Creamy Chili Padi Pesto Pasta
Ingredients for pasta
600g cooked spaghetti
Ingredients for pesto
2 cups fresh basil
1 cup olive oil
2 tbsp MARIGOLD Evaporated Creamer
4 tbsp parmesan cheese, grated
3 cloves garlic
1 tbsp sunflower seeds, toasted
24 cashew nuts, toasted
½ tbsp freshly squeezed lemon juice
1 piece green chili padi
Salt and black pepper to taste
Mix basil, 20 cashew nuts, ½ tbsp sunflower seeds, garlic, chili padi, lemon juice, salt, black pepper, parmesan cheese, and olive oil using a food processor until combined.
Add MARIGOLD Evaporated Creamer and continue blending until fully combined and creamy.

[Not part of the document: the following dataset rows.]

{"compound": "tantalum tungsten molybdenum selenide Ta2WMoSe8", "space_group": "No. 1", "method": "HSE12", "remark": "doubtful: the cells may differ in a second way, such as a distortion that only some of them made, so their differences needn't come from the stated change", "density of states within about 0.4 eV of the Fermi energy [states/eV per atom]": 0.291}
{"compound": "Ba3Sr3La2In8", "space_group": "I4/mmm", "method": "DFT (PBEsol)", "density of states within about 0.4 eV of the Fermi energy [states/eV per atom]": 0.689, "modulus of rigidity (Hill average) [GPa]": 18.13, "E_VRH [GPa]": 46.06, "maximum zone-centre phonon frequency ω_max of the modelled cell [cm^-1]": 131.8, "νH": 0.271, "polycrystalline longitudinal sound velocity [km/s]": 3.133}
{"compound": "LiO2Cl", "system": "Br substituting for Cl in a sheet, 1 in 8", "method": "HSEsol", "computed max. energy gap near EF [eV]": 4.809, "computed occupied-unoccupied gap [eV]": 4.809}
{"compound": "Ca3PBrCl2", "space_group": "No. 123", "method": "DFT (PBEsol)", "volume [Å³/atom]": 26}
{"compound": "strontium tin iodide Sr2SnI6", "space_group": "No. 166", "system": "point defect H_i (q = 0), simulation box of 36 atoms", "method": "DFT (LDA)", "remark": "doubtful", "computed max. energy gap near EF [eV]": 0.578}
{"compound": "Mg-Zr-Ti compound MgZr3Ti2", "space_group": "No. 123", "system": "point defect Zr_Mg (q = 0), 24-atom supercell, elemental reference states", "method": "PET-OMAD-S (machine-learned potential)", "energy of formation [eV]": 0.4}
{"compound": "barium palladium indium germanide BaPd2InGe", "space_group": "No. 129", "method": "PET-OMAD-S (machine-learned potential)", "lowest ω_opt(Γ) (< 0 if imaginary) [cm^-1]": 32.29}
{"compound": "Fe-Co-Pt-Ni compound Fe2Co2PtNi", "space_group": "No. 164", "system": "(10-10) surface plane, 14.0 Å thin film", "method": "HSEsol", "magnetization M [μB/atom]": 1.9}
{"compound": "stannite Cu2HgSnS4", "system": "point defect Mo_Hg, sublattice concentration 1/4", "method": "rMS-RPBEl", "remark": "doubtful: the moment doesn't fit the electron count, so bands are partly filled on this k-mesh", "total spin magnetic moment of the cell [Bohr magnetons]": 1.103, "largest on-site spin moment [Bohr magnetons]": 0.819}
{"compound": "tungsten molybdenum vanadium telluride W2MoVTe8", "space_group": "No. 156", "system": "point defect Bi_Te (site 3 of 8), sublattice concentration 1/24", "method": "SCAN+rVV10", "total spin magnetic moment of the cell [Bohr magnetons]": 4, "largest on-site spin moment [Bohr magnetons]": 1.539}
{"compound": "Ca-La-Ru compound CaLa2Ru", "space_group": "No. 12", "method": "DFT (r2SCAN)", "minimum nearest-neighbour distance [angstrom]": 2.669}
{"compound": "calcium zirconium lead oxide Ca2ZrPbO6", "space_group": "No. 146", "method": "hybrid DFT (HSE06)", "computed max. energy gap near EF [eV]": 4.139, "computed occupied-unoccupied gap [eV]": 4.139}
{"compound": "o-HfO2", "space_group": "No. 29", "system": "point defect Ca_Hf, sublattice concentration 1/8", "method": "DFT (PBEsol)", "ΔE_sub [eV]": 6.2}
{"compound": "Rh3Cu5", "space_group": "R-3m", "system": "neutral Cu vacancy (site 3 of 3), 32-atom cell", "method": "DFT (r2SCAN)", "density of states within about 0.4 eV of the Fermi energy [states/eV per atom]": 0.912}
{"compound": "Pd-Ni-Sn compound PdNiSn2", "space_group": "No. 164", "system": "(11-20) surface plane, 8.0 Å thin film", "method": "optB86b-vdW", "density of states within about 0.2 eV of the Fermi energy [states/eV per atom]": 0.646}
{"compound": "Pt-Ga-Sn compound Pt4GaSn", "space_group": "No. 123", "system": "(101) surface plane, 13.7 Å thin film", "method": "HSE03", "remark": "doubtful", "density of states within about 0.2 eV of the Fermi energy [states/eV per atom]": 0.370}
{"compound": "TaMo3Se7Te", "space_group": "No. 156", "system": "point defect Br_Te, sublattice concentration 1/4", "method": "DFT (LDA)", "remark": "doubtful: it includes the strain energy of another functional's geometry", "ΔE_sub [eV]": -0.7}
{"compound": "Hf-Co-Ga compound Hf3Co3Ga", "space_group": "No. 63", "system": "point defect V_Hf (q = 0) (6-fold site), simulation box of 42 atoms", "method": "HISS", "density of states within about 0.4 eV of the Fermi energy [states/eV per atom]": 0.442}
{"compound": "Au-Cu-Sn compound Au2CuSn3", "space_group": "No. 149", "system": "point defect Cu_Au (q = 0) (next to 2 Cu and 6 Sn), 36-atom supercell, elemental reference states", "method": "DFT (r2SCAN)", "energy of formation [eV]": 0.3}
{"compound": "Mn-Fe-Co-Ni compound MnFe2Co3Ni6", "space_group": "No. 10", "method": "DFT (r2SCAN)", "density of states within about 0.4 eV of the Fermi energy [states/eV per atom]": 0.686, "spin polarisation near the Fermi level [%]": -54.48, "largest on-site spin moment [Bohr magnetons]": 3.495}
{"compound": "Y2ZnAl", "space_group": "Fm-3m", "system": "(110) surface, 12.6 Å film", "method": "DFT (r2SCAN)", "computed band gap [eV]": 0.0}
{"compound": "rubidium silver oxide RbAgO2", "space_group": "No. 63", "system": "(100) surface plane, 7.0 Å thin film", "method": "hybrid DFT (HSE06)", "electron affinity (EA) [eV]": 2.8}
{"compound": "copper silver bismuth fluoride CuAgBiF8", "space_group": "No. 8", "method": "rev-vdW-DF2", "remark": "doubtful: the cell and its end members may not have kept one structure", "E_mix (ref. Ag2BiF8 and Cu2BiF8, both C2/m) [meV/atom]": 7.511}
{"compound": "potassium sodium zinc oxide KNaZnO2", "space_group": "No. 15", "system": "(001) surface plane, 4.4 Å thin film", "method": "DFT (r2SCAN)", "surface energy σ [J/m2]": 0.5}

Cook the pesto in a pan for 3 minutes while stirring continuously.
Taste and adjust seasonings to suit. Add more lemon juice for acidity/brightness, parmesan and salt according to taste.
Add in the remaining 4 cashew nuts (crushed) and ½ tbsp sunflower seeds.
Cook pasta in a saucepan of boiling, salted water, following packet directions for al dente effect.
Drain pasta and mix into pesto sauce. Ready to serve.
Place unpeeled garlic into a microwave-proof container and heat for 10-15 minutes. Take it out and give it a shake. The skin of the garlic will come off easily.